I loved how he courted her…persistent, with all he had, big sweeping gestures…but then reinforcing them with the most tender moments. (I smile as I write) I loved how he wrote her a letter everyday for a year…that is fucking DEDICATION! Here he is, this young dude…could have any local chick and he’s penning love notes for his lady…EVERYDAY for a YEAR! Man, folks can’t even be consistent and CALL a bish everyday for a MONTH…and you have this cat using up the ink in his inkwell…messing up good paper (expensive as hell back then) to write someone who may never (and almost didn’t ever) see them. Noah even renovated the house that they both dreamed would be their home. He did this even though he hadn’t laid eyes on her in several years since their tragic break up. Even when they weren’t together…he was living for her love. ~sigh~

Yet, the love that rounds it out the most…is the spin on the story that begins the whole movie. Noah as an old man…living in a nursing facility (though he doesn’t have to) to tend to an ailing older Allie who is now suffering from dementia.
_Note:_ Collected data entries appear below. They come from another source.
Calculated properties

YPdGe₃ (P2/m, no. 10) / DFT-r2SCAN / CIELAB lightness L* 78 / redness (a*) 1 / CIELAB b* 1 / CIELAB chroma C* 1
MgIr₃B₂ (P6/mmm, no. 191) / DFT-r2SCAN / CIELAB lightness L* 73 / redness (a*) -2 / CIELAB b* -2 / CIELAB chroma C* 3
La2Rh5Ga4 (Fmmm) / DFT-r2SCAN / CIELAB lightness L* 78 / redness (a*) 2 / CIELAB b* 2 / CIELAB chroma C* 3
YRh2Ga (P4/mmm) / DFT-r2SCAN / CIELAB lightness L* 79 / redness (a*) -6 / CIELAB b* 2 / CIELAB chroma C* 7
Sc₄As₃P (Cmmm, no. 65) / DFT-r2SCAN / CIELAB lightness L* 70 / redness (a*) 0.00 / CIELAB b* 2 / CIELAB chroma C* 2
TiPd₆Zn₅ (P2/m, no. 10) / DFT-r2SCAN / CIELAB lightness L* 81 / redness (a*) 1 / CIELAB b* 2 / CIELAB chroma C* 2
ScTiPd4Al2 (P4/mmm) / DFT-r2SCAN / CIELAB lightness L* 74 / redness (a*) 1 / CIELAB b* 9 / CIELAB chroma C* 9
K2CoBr2Cl4 (C2/m) / r2SCAN+U+rVV10 / CIELAB lightness L* 34 / redness (a*) 1 / CIELAB b* -21 / CIELAB chroma C* 21
BaPtAuBi₂ (P2₁/m, no. 11) / r2SCAN+rVV10 / CIELAB lightness L* 74 / redness (a*) 1 / CIELAB b* 0.00 / CIELAB chroma C* 1
AgAu₂Zn₂ (C2/m, no. 12) / DFT-r2SCAN / CIELAB lightness L* 88 / redness (a*) 2 / CIELAB b* 4 / CIELAB chroma C* 5
LaY₂In (Immm, no. 71) / DFT-r2SCAN / CIELAB lightness L* 79 / redness (a*) 1 / CIELAB b* 2 / CIELAB chroma C* 2
AuHg₃Br (R3̄m, no. 166) / r2SCAN+rVV10 / CIELAB lightness L* 69 / redness (a*) -1 / CIELAB b* -9 / CIELAB chroma C* 9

First-principles data

| crystal | space group | functional | result |
|---|---|---|---|
| monoclinic HoScO₂Cl₂ | P2₁/m, #11 | r2SCAN+rVV10 | modulus of elasticity in shear 27.2 GPa; Young's modulus 68.5 GPa |
| ScOBr·H2O | P21/m | r2SCAN+rVV10 | formation energy per atom -2.1 eV/atom |
| GdAg2Hg4 | I4/mmm | r²SCAN | largest atom-resolved magnetic moment 7.14 Bohr magnetons; magnetic polarization J 0.00 T; modulus of the electron spin polarization P(E_F) 0.0 %; FM stabilisation energy against the most favourable competing order -7 meV per magnetic atom |
| tetragonal YAuTe₂ | P-42₁m, #113 | r2SCAN+rVV10 | net magnetic moment μ 0.0 μ_B/atom |
| hexagonal TaWC₂ | P6₃mc, #186 | r²SCAN | net magnetic moment μ 0.0 μ_B/atom |
| tetragonal RaGa₂Te₄ | I-4, #82 | HSE | calculated electronic band gap 2.4 eV |
| Cu2MgO2 | P41212 | r²SCAN | formation energy per atom -1.4 eV/atom |
| rhombohedral FeCrO₃ | R3c, #161 | r²SCAN | formation energy per atom -2.0 eV/atom |
| WCrSi | Cmcm | r²SCAN | modulus of elasticity in shear 150 GPa; Young's modulus 376 GPa |
| tetragonal W₃Re₃Os₂Al₈ | P4mm, #99 | r²SCAN | atomic volume 14 A^3/atom |
| trigonal LiNiAlO₃ | P3₁12, #151 | r2SCAN+U | atomic volume 8 A^3/atom |
| O3-KCrS₂ | - | r²SCAN | density 3.16 g/cm^3; E_coh 3.82 eV/atom |
| orthorhombic KTiF₄ | Cmcm, #63 | r2SCAN+rVV10 | calculated direct band gap 1.07 eV |
| MnAs2 | I4/mcm | r²SCAN | largest atom-resolved magnetic moment 2.62 Bohr magnetons; magnetic polarization J 0.50 T |
| tetragonal UBiPo | I4/mmm, #139 | r2SCAN+rVV10 | atomic volume 32 A^3/atom |
| orthorhombic TbCoGa | Pnma, #62 | GGA-PBE | formation energy per atom -0.5 eV/atom |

This dude is sitting there…DAILY, re-reading a book of their love story…JUST so he can capture a glimpse of the woman he remembers. The woman who remembers HIM. Imagine…loving someone SO much, that you cant and won’t let go in your heart. You pursued them until you couldn’t anymore…and then when given an opportunity, you seized it and was always willing to let them go if it was what THEY needed to do…loving someone enough to let them go. That hurts more than being let go or letting go because you felt they weren’t the one. To have a chance to get right what went wrong is beautiful…it ain’t everyone’s story…but, it’s a hell of a love story nonetheless.

Yea…The Notebook was and is a classic romantic movie for me. If it came on now (no commercial interruptions) I’d watch. I cannot watch that movie on network TV. It kills the flow. I must watch without any scenes being edited for a 2hr time slot. A story of epic proportions…spanning from sweetheart love to “the end of time” love. Everything I’ve ever thought love could be.

“Say, I’m a bird…”
“You’re a bird! …”
“Now say you’re a bird…”
“If you’re a bird…I’m a bird”

~tears~

Chrisette Michelle’s “Notebook”…not from the soundtrack of course…but apropos nonetheless 😉

Dia Cinco~ Something I Hope To Do In My Life



I want to do a lot of things.

I’ve wanted to publish my writings. I’ve wanted to show the world my ideas. I’m constantly writing and nothing is being shared yet. I anticipate that one day [soon] an opportunity will meet with my burgeoning ambition and BOOM…I’ll be on the path to authorship.



I’ve wanted to be a mom…a wife.
I’ve wanted to travel…exotic islands, culturally-rich countries…
I’ve wanted to conquer my paralyzing stage fright…


Can you see me? Like…singing my ASS off on stage and folks loving it?
Speaking my poetry and ripples of awe and emotion feeding my delivery?
::envisioning::


I’ve wanted to get serious about my love of photography and graphics.


I hope to do a lot in my life…This little ole blog can’t hold my hopes. I could go on forever talking on my hopes.